Skip to main content

Module rope_train

Module rope_train 

Source
Expand description

Differentiable Rotary Position Embedding — forward + backward.

Used by hf2q’s DWQ training tape (ADR-022 / flash_attn_train Phase 1a). This module provides a standalone RoPE op that is its own backward:

Forward: Q’ = RoPE(Q, pos) Backward: dQ = RoPE(dQ’, -pos) (rotation matrix is orthogonal; R(θ)^T = R(-θ))

§Implementation

Both the forward and the backward dispatch the SAME Metal kernel — rope_multi_bf16 / rope_multi_f32 from super::rope_multi. The backward simply passes a negated copy of the positions buffer. No new Metal shader is needed.

§IMROPE convention (Qwen3.5 / Qwen3.6)

sections = [11, 11, 10, 0] with freq_base = 1e7 and mode = IMROPE (40).
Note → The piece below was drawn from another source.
Simulation summary

| crystal | theory | remark | energy of reaction with all species adsorbed separately [eV] |
|---|---|---|---|
| the reaction CH3C(C)C(CH3)CHO* → CH3C(C)C(CH3)CO* + H* on Ru(10-15) | r²SCAN+rVV10//rev-vdW-DF2 | not checked against measurements | -0.51 |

Positions layout: int32[4 * seq_len] — first seq_len entries are the time-axis positions, next seq_len the height-axis, then width, then extra. For text-only inputs all four axes equal the token’s 1-D position.

Pair indexing is NeoX-style: each thread rotates (x[p], x[p + head_dim/2]) for pair p ∈ [0, rope_dim/2). Pairs p ≥ rope_dim/2 pass through unchanged (partial-rotary tail).

§References

  • src/ops/rope_multi.rs — the underlying dispatch + buffer construction
  • src/shaders/rope_multi.metal — IMROPE / MROPE / VISION Metal kernel
  • tests/test_rope_multi.rs — parity oracle (cpu_rope_multi)
  • /opt/hf2q/src/inference/models/qwen35/full_attn.rs:18-19 — production call-sites
  • /opt/hf2q/src/inference/models/qwen35/mod.rs:235 — mrope_section=[11,11,10,0]

Structs§

RopeTrainParams
Shape + frequency parameters for a differentiable RoPE dispatch.

Functions§

dispatch_rope_backward_bf16
Apply the RoPE backward pass: dQ = RoPE(dQ', -pos).
dispatch_rope_backward_f32
f32 backward variant. Same contract as the bf16 backward.
dispatch_rope_forward_bf16
Apply RoPE (IMROPE mode) to in_buf and write result to out_buf.
dispatch_rope_forward_f32
f32 forward variant. Same contract as the bf16 version; operates on f32 in_buf / out_buf.